It petered away and they settled into a hug, forehead to forehead, they fell asleep.
It was morning and the sun was bleaching the world.
The writer woke up alone then went to his computer and wrote. Nothing was in his mind but somehow it all ended up on the screen. It travelled from the subconscious, or, technically, the Wernicke, then Broca's area, exiting his fingers instead of his mouth. One day he decided that writing was not sensible, but reasonable. Even in madness there was plausible reason.
He took a break later on in the day, boiling and grilling two cobs of fresh corn. He ate them standing up at the island in his kitchen, glancing the backyard, and looking at the hanging pots and pans.
Thinking of this place scared him. His own home, the place he rarely left, and liked on some level, troubled his day. Like the nine to five workers, though, they could not think on their cubicle, or desk continually. Who would maintain their depression if that was the case. They'd all kill themselves. Call a terrorist and say, 'we'll hang a target on the east side, you can't miss it.' This undoubtedly would birth a terrorist hot-line. The economy would rearrange, and everything wouldn't be left so completely to contentious chance.
'We live by rules of a plague,' he wrote. 'Fascinated with dying the moment we wake. Striving, ready to die at the end of the day. Why we rush for things to be done. Why we must painstakingly accomplish. If we did not, the reason, the incentive, the plausible fiction bred during our dreams of the previous night would be deemed meaningless. A concealing lie that hides only you.'
None of this rubbish was ever published.
(Me: Sorry about the layout. But you've persevered this far, and that is far enough. IF i took the time, with the original and its proper layout at my side, i could have corrected it and be read as origiinally written. This, though, has no doubt bee a greater challenge. Hope it didn't damge your mind too much, but if it hurts, then you probably recieved it as i intended.)
Technology - our frenemy. Though perhaps more my friend than yours. :P But I feel your pain.

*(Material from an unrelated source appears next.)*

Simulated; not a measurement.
{"material": "amorphous Zn₅₁Ga₂₅Al₁₂In₁₂ oxide", "family": "amorphous oxide semiconductors", "design": {"base": "Zn", "second": "Ga", "second_percent": 25, "third": "Al", "third_percent": 12, "fourth": "In", "fourth_percent": 12}, "nominal_atomic_percent": {"Al": 5.35, "Ga": 11.14, "In": 5.35, "O": 55.46, "Zn": 22.72}, "method": "The learned potential PET-MAD-S 1.6 cooled 6 melts of about 101 atoms (starting temperature 2800 to 3300 K) at 61 to 72 K/ps, with its pressure corrected to DFT's, to 45% of their starting temperature, and then to 300 K in a few ps. r²SCAN+rVV10 then relaxed each glass's atoms and volume at 0 K. Springs kept the hot anions from pairing. So fast a quench leaves more disorder than a real glass has, and the composition may really crystallise or unmix. VASP then calculated the cells in r²SCAN+rVV10 at one k-point, without spin. A cell counts as relaxed if no force is over 0.15 eV/Å. A learned potential proposes how the ions follow a strain or a field, and directions in which it slides are pinned. That can leave one cell's modulus a fifth too high. The moduli are Voigt's averages, an upper bound. Neighbours are counted within 1.32 times the cation's usual distance to its three nearest anions, and their means are over the cations. The mean bond length averages each kind of bond's median. The formation energy is from the elements' crystals and molecules, whose runs had their own cutoff and k-meshes, with no correction. The electrons' responses are plain r²SCAN's. The spectrum is of independent electrons on a finer mesh, with the empty bands raised by HSE06's shift. Tauc's line is fitted where α is 30,000 to 200,000 per cm, and no gap is given where it ends well below the cells' lowest transitions. The index is at 633 nm, from ε∞ in a finite field, with that spectrum's dispersion.", "check_against_measurements": {"summary": "Against measurements on dense films and bulk glasses of oxides and oxynitrides, this method's mean error, and its root-mean-square error in a change, were: density 1% low and 5% (45 cases); Young's modulus 18% low and 21% (29 cases); index 1% high and 3% (34 cases); dielectric constant κ 3% low and 37% (76 cases); Tauc gap 13% low and 23% (31 cases, and 1 with no value). Over amorphous materials of all sorts, they were 1% high and 2% for 50 bond lengths, and 1% high and 13% for 53 coordination numbers. No formation energy or thermal conductivity was compared.", "properties": {"density": {"bar": "met", "least_change_taken_as_resolved": "12%"}, "Young's modulus": {"bar": "missed, with an error in a change of 21% (23% among films), against a bar of 11% and 64% for predicting no change", "least_change_taken_as_resolved": "26%"}, "refractive index": {"bar": "missed, with an error in a change of 4.1% among films, against a bar of 3.5% and 19% for predicting no change", "least_change_taken_as_resolved": "7%"}, "dielectric constant κ": {"bar": "missed, with an error in a change of 37% (45% among films), against a bar of 15% and 90% for predicting no change", "least_change_taken_as_resolved": "57%"}, "mean bond length": {"bar": "missed, with an error in a change of 2.7% among films, against a bar of 2% and 22% for predicting no change", "least_change_taken_as_resolved": "4%"}, "mean coordination number": {"bar": "missed, with an error in a change of 13% (15% among films), against a bar of 10% and 69% for predicting no change", "least_change_taken_as_resolved": "17%"}}}, "density_g_per_cm3": {"mean": 5.328, "standard_error": 0.023, "cells": 6}, "youngs_modulus_gpa": {"mean": 100.032, "standard_error": 2.993, "cells": 6}, "static_dielectric_constant": {"mean": 12.415, "standard_error": 0.635, "cells": 4}, "mean_coordination": {"mean": 4.461, "standard_error": 0.018, "cells": 6}, "mean_bond_length_angstrom": {"mean": 1.966, "standard_error": 0.003, "cells": 6}, "formation_energy_ev_per_atom": {"mean": -1.924, "standard_error": 0.01, "cells": 6}, "reuss_lower_bound_on_youngs_modulus_gpa": 94.252, "neighbours": {"Al": {"O": {"number": 4.281, "median_distance_angstrom": 1.78}}, "Ga": {"O": {"number": 4.299, "median_distance_angstrom": 1.87}}, "In": {"O": {"number": 5.606, "median_distance_angstrom": 2.16}}, "O": {"Al": {"number": 0.409, "median_distance_angstrom": 1.78}, "Ga": {"number": 0.86, "median_distance_angstrom": 1.87}, "In": {"number": 0.552, "median_distance_angstrom": 2.16}, "Zn": {"number": 1.761, "median_distance_angstrom": 1.995}}, "Zn": {"O": {"number": 4.307, "median_distance_angstrom": 1.995}}}, "run_times": ["melt and quench on the learned potential PET-MAD-S 1.6 (with VASP's single points, to correct its pressure), 6 runs (99 to 101 atoms): 2,603 to 3,588 s each on 16 vCPUs (AMD EPYC).", "r²SCAN+rVV10 relaxation in VASP, 6 runs (99 to 101 atoms): 408 to 2,087 s each on 16 vCPUs (AMD EPYC).", "r²SCAN response to a field in VASP, 4 runs (101 atoms): 2,448 to 3,935 s each on 16 vCPUs (AMD EPYC).", "r²SCAN+rVV10 force constants in VASP, 4 runs (101 atoms): 982 to 2,583 s each on 16 vCPUs (AMD EPYC).", "r²SCAN+rVV10 elastic constants in VASP, 6 runs (99 to 101 atoms): 2,808 to 4,848 s each on 16 vCPUs (AMD EPYC, Intel Xeon).", "HSE06 levels in VASP, 4 runs (101 atoms): 279 to 445 s each on 16 vCPUs (AMD EPYC).", "r²SCAN optical spectrum in VASP, 4 runs (101 atoms): 1,087 to 2,253 s each on 16 vCPUs (AMD EPYC, Intel Xeon)."]}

Amazing piece. This is my favourite part: 'We live by rules of a plague,' he wrote. 'Fascinated with dying the moment we wake. Striving, ready to die at the end of the day. Why we rush for things to be done. Why we must painstakingly accomplish. If we did not, the reason, the incentive, the plausible fiction bred during our dreams of the previous night would be deemed meaningless. A concealing lie that hides only you.'
You definitely know how to make a connection with the reader. Keep posting. I would love to see more.